*** Supplied text Section Begins ***

Biblical Hebrew Homeschool Curriculum

Wild Hebrew


You may have never met a pygarg or coney, or heard a turtle sing. Here's your chance to meet some Biblical wildlife and the endearing Hebrew word building behind their names.

crane migration

rock hyrax

Rock Badger, Coney, Hyrax

"...the rocks are a refuge for the rock badgers."
Psalm 104:18 (ESV)

Rock hyraxes live in groups, foraging together on grasses and leafy plants until an alarm call from their posted sentry sends them scuttling to hiding places amongst the rocks. Because they are so apt to hole up, their Hebrew name, shaphan, comes from a root meaning to conceal. Since we often conceal valuables, this root has also formed a word meaning treasure. And since parents treasure their babies, that word became a proper name, as in 2 Kings 22:12.


The Voice of the Turtle

"The flowers appear on the earth; the time of the singing of birds is come, and the voice of the turtle is heard in our land."
Song of Songs 2:12 (KJV)

Make that turtle dove for modern English speakers! The turtle dove's Hebrew name is onomatopoeic: the name sounds like the turtle dove's sound. Both sound like "tor." Even the dove's scientific species name is onomatopoeic: Streptopelia turtur.

turtle dove

Turtle dove became a term of endearment, too. It is used in Psalm 74:19 about God's people: Do not deliver the soul of your dove to the wild beasts; do not forget the life of your poor forever. (ESV)

Speaking of doves and poverty, we know that Joseph and Mary were short of funds from Luke 2:24, which quotes Leviticus 12:8, in which the Lord allows an offering of two turtle doves if a lamb would be too expensive for the new parents.

Listen at right to the tor of the tor, the voice of the turtle.


"The hart and the roe, the buffle, the chamois, the pygarg, the wild goat, the camelopardalus" Deuteronomy 14:5 (Douay-Rheims)
The pygarg? Pygargos means white-rumped in Greek, and this was the term chosen by the Septuagint translators. Like with unicorn, later translators without a clue as to what Israeli animal a Biblical author was talking about followed the Septuagint as closely as possible. Many modern translations choose ibex instead for the Hebrew dishon. The Hebrew word seems to come from kindred roots meaning to tread or thresh and to leap or dance!



"proclaim liberty throughout all the land unto all the inhabitants thereof" Leviticus 25:10 (KJV)
This verse appears on the US Liberty Bell, but doesn't say a word about swallows. However, the word translated here as liberty is translated elsewhere as swallow! They both come from a root meaning to move rapidly. Perhaps the derivation of swallow is already clear. From the idea of rapid movement also arose the use of the word for free-flowingness, release, and liberty.




"Who has let the wild donkey go free?" Job 39:5 (ESV)

*** Supplied text Section Ends ***

- Your assignment: Which Bible passages does the text on Biblical wildlife and Hebrew names quote with a translation marked in parentheses? List every one, giving its reference and the translation marked.

*** Records Section Begins ***

Computed values

r²SCAN+rVV10 gives cubic LaZn (100) on a C49 zirconium disilicide (010) substrate an ideal work of separation (W_sep) of 3.60 J/m2, a shortest interatomic distance across the interface of 3.09 Å and a work function of the film minus that of the substrate of -2.43 eV.
r²SCAN+rVV10 predicts that cubic potassium hexachloropalladate(IV) (100) on a cubic lanthanum phosphide (100) substrate has an ideal work of separation (W_sep) of 0.433 J/m2, a shortest interatomic distance across the interface of 2.42 Å and an interface dipole (ID) of 0.809 eV.
r²SCAN+rVV10 gives γ-Bi2MoO6 (100) on a hexagonal molybdenum diselenide (0001) substrate an ideal work of separation (W_sep) of 0.337 J/m2, a shortest interatomic distance across the interface of 3.00 Å and an interface dipole (ID) of 0.254 eV.
r²SCAN+rVV10 gives hexagonal Pt2Ge (11-21) on a fcc aluminum (111) substrate an ideal work of separation (W_sep) of 3.16 J/m2, a shortest interatomic distance across the interface of 2.49 Å and a work function of the film minus that of the substrate of 1.13 eV.
r²SCAN+rVV10 gives Cu3Au-type PaIr3 (100) on a tetragonal iron platinum (001) substrate an ideal work of separation (W_sep) of 6.16 J/m2, a shortest interatomic distance across the interface of 2.61 Å and a work function of the film minus that of the substrate of 0.599 eV.
r²SCAN+rVV10 predicts that a Cu3Au (111) coating on Al-terminated 211 MAX-structured vanadium aluminum carbide (0001) has a separation work of 3.16 J/m2, a min(W_sep, 2γ_metal) of 3.16 J/m2, a Young contact angle θ_Y of 19.8 degrees and an interfacial distance of 2.17 Å.
r²SCAN+rVV10 predicts that fluorite-type mercuric fluoride (111) on a fluorite calcium fluoride (111) substrate has an ideal work of separation (W_sep) of 1.06 J/m2, a shortest interatomic distance across the interface of 2.36 Å and an interface dipole (ID) of 0.400 eV.
r²SCAN+rVV10 gives rhombohedral Pt3Te4 (0001) on a cubic cobalt disilicide (111) substrate an ideal work of separation (W_sep) of 0.944 J/m2, a shortest interatomic distance across the interface of 2.61 Å and a work function of the film minus that of the substrate of -0.486 eV.
r²SCAN+rVV10 gives orthorhombic chromium monoboride (111) on a tetragonal copper aluminum disulfide (101) substrate (remark: this method failed a lab check: work of separation) an ideal work of separation (W_sep) of 1.29 J/m2.
r²SCAN+rVV10 gives cubic gallium arsenide (110) on an orthorhombic dicalcium silicate (100) substrate an ideal work of separation (W_sep) of 0.456 J/m2, a shortest interatomic distance across the interface of 1.97 Å and an interface dipole (ID) of 1.73 eV.
r²SCAN+rVV10 gives silicon carbide (100) (F-43m) on a tetragonal barium orthoplumbate (001) substrate an ideal work of separation (W_sep) of 3.23 J/m2, a shortest interatomic distance across the interface of 1.61 Å and an interface dipole (ID) of 2.98 eV.
r²SCAN+rVV10 predicts that P63/m Ca5P3O12F(0001) on P63/mmc MoTe2(0001) has an ideal work of separation (W_sep) of 0.312 J/m2, a shortest interatomic distance across the interface of 3.17 Å and an interface dipole (ID) of -0.180 eV.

*** Records Section Ends ***

- Response area:
- Psalm 104:18 (ESV)
- Song of Songs 2:12 (KJV)
- Psalm 74:19 (ESV)
- Deuteronomy 14:5 (Douay-Rheims)
- Leviticus 25:10 (KJV)
- Job 39:5 (ESV)